── GIVEN PASSAGE ──

On Wed, Jan 10, 2024 at 08:07:46AM -0500, Steven Rostedt wrote:
> On Wed, 10 Jan 2024 12:45:36 +0100
> Christian Brauner <brauner@...nel.org> wrote:
> 
> > So say you do:
> > 
> > mkdir /sys/kernel/tracing/instances/foo
> > 
> > After this has returned we know everything we need to know about the new
> > tracefs instance including the ownership and the mode of all inodes in
> > /sys/kernel/tracing/instances/foo/events/* and below precisely because
> > ownership is always inherited from the parent dentry and recorded in the
> > metadata struct eventfs_inode.
> > 
> > So say someone does:
> > 
> > open("/sys/kernel/tracing/instances/foo/events/xfs");
> > 
> > and say this is the first time that someone accesses that events/
> > directory.
> > 
> > When the open pathwalk is done, the vfs will determine via
> > 
> > [1] may_lookup(inode_of(events))

───

WORK TO COMPLETE:
Use the email excerpt about tracefs ownership to answer these.
1. Which mkdir command does it give?
2. In which metadata struct is ownership recorded?
3. What path is passed to open()?

── DATA LISTING ──

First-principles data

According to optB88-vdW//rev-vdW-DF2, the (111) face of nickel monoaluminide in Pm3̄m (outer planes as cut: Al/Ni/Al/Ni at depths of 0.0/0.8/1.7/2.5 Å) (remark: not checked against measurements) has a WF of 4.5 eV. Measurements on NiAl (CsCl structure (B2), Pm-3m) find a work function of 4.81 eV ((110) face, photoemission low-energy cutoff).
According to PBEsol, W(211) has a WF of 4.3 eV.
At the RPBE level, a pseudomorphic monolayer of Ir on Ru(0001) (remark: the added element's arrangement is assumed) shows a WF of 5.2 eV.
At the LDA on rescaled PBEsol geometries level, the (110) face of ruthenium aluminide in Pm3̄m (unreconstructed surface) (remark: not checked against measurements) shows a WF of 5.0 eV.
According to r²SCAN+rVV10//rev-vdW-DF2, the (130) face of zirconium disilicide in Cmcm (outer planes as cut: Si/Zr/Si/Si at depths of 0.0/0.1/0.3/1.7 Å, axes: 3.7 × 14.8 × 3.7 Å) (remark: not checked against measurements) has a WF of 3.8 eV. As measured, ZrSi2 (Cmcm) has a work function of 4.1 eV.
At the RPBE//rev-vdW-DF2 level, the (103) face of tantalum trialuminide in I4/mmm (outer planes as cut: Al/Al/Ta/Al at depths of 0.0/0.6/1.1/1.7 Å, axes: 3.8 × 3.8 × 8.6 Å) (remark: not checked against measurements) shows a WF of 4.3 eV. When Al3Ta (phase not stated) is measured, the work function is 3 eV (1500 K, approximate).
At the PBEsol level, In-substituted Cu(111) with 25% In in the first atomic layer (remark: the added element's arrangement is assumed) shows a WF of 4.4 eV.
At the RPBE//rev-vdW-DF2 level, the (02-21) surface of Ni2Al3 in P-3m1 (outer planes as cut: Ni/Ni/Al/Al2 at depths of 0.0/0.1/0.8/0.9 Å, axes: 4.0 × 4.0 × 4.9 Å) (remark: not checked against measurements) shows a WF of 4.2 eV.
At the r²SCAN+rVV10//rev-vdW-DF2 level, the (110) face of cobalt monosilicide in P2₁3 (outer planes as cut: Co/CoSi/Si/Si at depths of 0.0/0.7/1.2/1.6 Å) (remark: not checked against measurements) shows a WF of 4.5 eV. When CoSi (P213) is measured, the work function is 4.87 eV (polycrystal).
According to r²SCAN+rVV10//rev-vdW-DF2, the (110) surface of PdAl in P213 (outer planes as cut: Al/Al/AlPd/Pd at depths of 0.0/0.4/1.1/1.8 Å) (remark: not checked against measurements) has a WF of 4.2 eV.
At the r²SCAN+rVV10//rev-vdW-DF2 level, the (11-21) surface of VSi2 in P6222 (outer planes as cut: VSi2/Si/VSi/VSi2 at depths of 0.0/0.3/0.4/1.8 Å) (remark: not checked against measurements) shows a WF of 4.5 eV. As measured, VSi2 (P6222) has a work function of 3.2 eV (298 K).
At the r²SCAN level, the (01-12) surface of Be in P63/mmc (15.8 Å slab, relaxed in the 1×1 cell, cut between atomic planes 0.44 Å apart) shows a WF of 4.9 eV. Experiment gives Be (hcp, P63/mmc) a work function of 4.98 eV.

───
── DATA LISTING ──

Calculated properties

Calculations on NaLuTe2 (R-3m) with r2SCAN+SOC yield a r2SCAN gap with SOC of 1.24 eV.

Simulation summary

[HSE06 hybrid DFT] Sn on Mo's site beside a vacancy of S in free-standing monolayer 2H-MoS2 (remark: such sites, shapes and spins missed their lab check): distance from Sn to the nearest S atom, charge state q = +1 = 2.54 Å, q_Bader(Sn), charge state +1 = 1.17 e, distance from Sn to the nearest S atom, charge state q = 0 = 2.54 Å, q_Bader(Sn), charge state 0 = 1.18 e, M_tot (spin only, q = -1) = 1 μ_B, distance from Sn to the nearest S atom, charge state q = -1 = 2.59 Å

───

RESULT:
1. mkdir /sys/kernel/tracing/instances/foo
2. eventfs_inode
3. /sys/kernel/tracing/instances/foo/events/xfs